> _Goal of the exercise_: After reading the data, copy it out in full and exactly.

> _Provided data_:

Relaxed structures: CdZnTe2

Films of CdZnTe2 with (11-20) faces were cut to different thicknesses. Each has the bulk's composition, and bare surfaces. The in-plane lattice was held at the bulk's, and all atoms relaxed.

The (11-20) surface of CdZnTe2 (P3m1), 6.7 Å film, relaxed in PBE (VASP):
12
Lattice="7.4571 0 0 0 7.8107 0 0 0 17.4964" pbc="T T F"
Te 4.845 1.469 6.234
Te 0.86 6.395 6.42
Cd 3.555 6.913 6.914
Zn 7.252 0.887 7.048
Cd 3.895 2.454 8.748
Te 0.953 2.598 8.748
Te 4.863 5.185 8.748
Zn 0.145 5.299 8.748
Zn 7.252 0.887 10.448
Cd 3.555 6.913 10.582
Te 0.86 6.395 11.077
Te 4.845 1.469 11.262
Relaxed surfaces of HfP2S6 (R3)

Miller indices refer to the conventional cell with roughly a = 6.0 Å, c = 18.8 Å. A slab's termination, or an adsorbate's site, needn't be the most stable one. Unless it was free, the lattice is the bulk crystal's, which may come from another functional.

A (0001) slab (2 Hf, 4 P and 12 S atoms), relaxed in r2SCAN+rVV10 with the first 8 atoms held:
18
Lattice="6.0392 0 0 -3.0196 5.2301 0 0 0 24.5638" pbc="T T F"
P 3.02 1.743 10.214
S 1.959 0.116 10.76
S 4.96 1.639 10.76
S 2.14 3.476 10.76
S 0.854 1.746 13.804
S -1.934 3.617 13.804
S 1.08 5.097 13.804
P 0 0 14.348
S 4.11 0.132 7.469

> _Result below_:
Relaxed structures: CdZnTe2

Films of CdZnTe2 with (11-20) faces were cut to different thicknesses. Each has the bulk's composition, and bare surfaces. The in-plane lattice was held at the bulk's, and all atoms relaxed.

The (11-20) surface of CdZnTe2 (P3m1), 6.7 Å film, relaxed in PBE (VASP):
12
Lattice="7.4571 0 0 0 7.8107 0 0 0 17.4964" pbc="T T F"
Te 4.845 1.469 6.234
Te 0.86 6.395 6.42
Cd 3.555 6.913 6.914
Zn 7.252 0.887 7.048
Cd 3.895 2.454 8.748
Te 0.953 2.598 8.748
Te 4.863 5.185 8.748
Zn 0.145 5.299 8.748
Zn 7.252 0.887 10.448
Cd 3.555 6.913 10.582
Te 0.86 6.395 11.077
Te 4.845 1.469 11.262
Relaxed surfaces of HfP2S6 (R3)

Miller indices refer to the conventional cell with roughly a = 6.0 Å, c = 18.8 Å. A slab's termination, or an adsorbate's site, needn't be the most stable one. Unless it was free, the lattice is the bulk crystal's, which may come from another functional.

A (0001) slab (2 Hf, 4 P and 12 S atoms), relaxed in r2SCAN+rVV10 with the first 8 atoms held:
18
Lattice="6.0392 0 0 -3.0196 5.2301 0 0 0 24.5638" pbc="T T F"
P 3.02 1.743 10.214
S 1.959 0.116 10.76
S 4.96 1.639 10.76
S 2.14 3.476 10.76
S 0.854 1.746 13.804
S -1.934 3.617 13.804
S 1.08 5.097 13.804
P 0 0 14.348
S 4.11 0.132 7.469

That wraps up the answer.